Fri Jan 8 23:13:23 EST 2010

"Arne Vajhøj" <arne at vajhoej.dk> wrote in message 
news:4b47fb6f$0$282$14726298 at news.sunsite.dk...

>
> Let me reveal my I64 ignorance - what code is the linker
> generating?
>

The linker generates something called a PLT to help with a call into another 
image.

Some background,

- On OpenVMS I64, the GP register (aka R1) contains a pointer to all of the 
address constants/short data on a per-image basis.

- The 'br.call' instruction has a bundled-relative offset for a forward or 
backwards call.

So when the compiler sees a call to a routine outside the module, it doesn't 
know if the target routine will eventually be in the same image or if it 
might be in a sharable image, system service, etc.  The compiler is hopeful 
and generates a simple 'br.call' instruction with a relocation for the 
target routine for the offset.  If the target routine is in the same image, 
the linker can compute the actual relative bundle offset and update the 
'br.call' instruction.  If the target routine is not in the final image, the 
linker generates a 6 instruction sequence that fetches the 64-bit address of 
the target routine as well as establishing a new GP/R1 for the target 
routine.  The linker then sets the 'br.call' to jump to this 
linker-generated routine.  The image activator will then do a fixup on the 
function descriptor used by the linker-generated routine.  The function 
descriptor contains the code address as well as the GP address (it also 
contains some TIE information but that isn't important here).  The Calling 
Standard gives some overview of this process.

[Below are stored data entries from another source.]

Simulation summary

| compound | symmetry | system | lab value | theory | remark | result |
|---|---|---|---|---|---|---|
| B2 CoAl | - | - | - | MEAM (force field) | without LO-TO splitting | highest optical phonon frequency at Γ 301 cm-1 |
| MgS | P63mc | - | - | HSE06@PBE | - | calculated E_g^dir 4.642 eV |
| Ti2N2O | Cmc2_1 | - | - | AM05+U | doubtful | harmonic mean of the directional hole effective masses 2.144 m0 |
| SnSiO4 | Ima2 | - | - | r2SCAN | - | mean atomic volume 23.6 Å³ per atom |
| Nb4CN3 | P3m1 | -0.75% biaxial strain in the (0001) plane | - | r2SCAN | - | mean atomic volume 13.5 Å³ per atom |
| PbSn4Se5 | I4/mmm | -0.8% biaxial strain in the (001) plane | - | LAK | - | strain energy 1.431 meV/atom; average in-plane stress (σ_xx + σ_yy)/2 (tensile > 0) -0.940 GPa |
| beta-Sn | - | -0.8% uniaxial strain along [110] | unstrained Sn (I41/amd): volume 27.05 Å³/atom (diffraction) | PET-OMAD-S (machine-learned potential) | - | mean atomic volume 26.7 Å³ per atom |
| Ba3Ti2SnO9 | Amm2 | - | - | HSEsol | - | calculated E_g^dir 3.833 eV |
| Y-Fe-Ga-Bi compound YFe3GaBi | P-6m2 | +3% uniaxial strain along [1-100] | - | PBEsol | - | mean atomic volume 17.3 Å³ per atom |
| TlAlPAs | P3m1 | - | - | PBEsol | - | mean atomic volume 24.8 Å³ per atom |
| InGa2P2As | Cm | - | - | PET-MAD-S 1.6 (machine-learned potential) | - | mean atomic volume 22.8 Å³ per atom |
| Ba3In2O6 (barium indium oxide) | I4/mmm | +2.4% uniaxial strain along [001], other dimensions held | - | PBE | - | strain energy 4.322 meV/atom; longitudinal stress in uniaxial tension (+) or compression (−) 3.128 GPa |
| HfSn3S5Se3 | Pm | - | - | PBE+D3(BJ) | - | theoretical density 5.456 g/cm3; average nearest-neighbor distance ⟨d_NN⟩ 2.602 Å; lattice constant a 6.474 Å; unit-cell parameter b 3.701 Å; length of lattice vector c 11.84 Å; conventional unit cell angle β 91.22 ° |
| GaAlN2 (gallium aluminum nitride) | P3m1 | P3m1 order with 17% unlike pairs | - | PBE | doubtful: it includes the strain energy of another functional's geometry | heat of formation -1.06 eV/atom |
| Sn2Si3 (tin silicide) | Imm2 | - | - | PBE | - | lattice constant a 4.168 Å; unit-cell parameter b 4.208 Å; length of lattice vector c 29.84 Å; theoretical density 4.083 g/cm3; average nearest-neighbor distance ⟨d_NN⟩ 2.536 Å; distance from tin to the closest atom in its first coordination shell 2.596 Å |
| Li4NbZn3O8 | R-3m | - | - | SevenNet-l3i5 (machine-learned potential) | without LO-TO splitting | highest optical phonon frequency at Γ 631 cm-1 |
| Ga2TeSe | P-6m2 | -1.6% uniaxial strain along [1-100] | GaTe0.5Se0.5 (alloy, monoclinic, C2/m): band gap 1.8 eV (nanostructure, photoluminescence) | HSE06@PBE | - | calculated bandgap energy 0.89 eV |
| K2TaBiS6 (potassium tantalum bismuth sulfide) | P4/mmm | - | - | LDA | - | mean atomic volume 25.0 Å³ per atom |
| ReMn5Pt2 | Amm2 | -1.6% uniaxial strain along [001] | - | PBEsol | - | mean atomic volume 12.0 Å³ per atom |
| CsRbZrF6 (cesium rubidium zirconium fluoride) | P-3m1 | -1.5% uniaxial strain along [1-100] | - | PBEsol | - | mean atomic volume 18.2 Å³ per atom |
| CdP2 | I4122 | +4.5% shear strain between [110] and [001] | - | GLLB-SC | - | harmonic mean of the directional hole effective masses 0.547 m0 |
| Si | C2/m | -0.8% biaxial strain in the (001) plane | unstrained Si (diamond, Fd-3m): highest zone-centre phonon 521 cm⁻¹ (Raman scattering) | PET-OMat-S (machine-learned potential) | without LO-TO splitting | highest optical phonon frequency at Γ 526 cm-1 |
| Ga4AsP3 | Amm2 | - | - | AM05 | doubtful: it includes the strain energy of another functional's geometry | heat of formation -0.38 eV/atom |
| TaNbS5 (tantalum niobium sulfide) | Amm2 | at 1.5 GPa | - | optB88-vdW | - | electronic density of states near the Fermi level (within about 0.2 eV) 0.593 states/eV per atom |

The linker can also generate a trampoline routine if the target routine is 
in the final image but is farther away than the 25-bit bundle offset in the 
'br.call' instruction.

The linker can also generate a 'undefined symbol' sequence if the target 
routine is undefined.  It cannot just leave the offset in the 'br.call' as a 
0 since that will just infinite loop doing call after call after call.

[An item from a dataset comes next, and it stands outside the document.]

DFT results

Q: What does r²SCAN give for the lanthanum nickel antimonide LaNi2Sb2 (space group C2/m, No. 12)?
A: The minimum nickel–antimony bond distance d_min is 2.50 angstrom and the minimum lanthanum–nickel bond distance d_min is 3.27 angstrom.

It is these sequences that the latest linker will cache and reuse.  Older 
linkers would generate multiple versions of the same 6-instruction sequence. 
The newer linker is also smarter about where this code is placed to reduce 
address space holes.

You can see this code in the debugger if you STEP/INTO at the right places. 
You can also see them with ANAL/IMAGE/SEGMENT=CODE.

Clearer?

John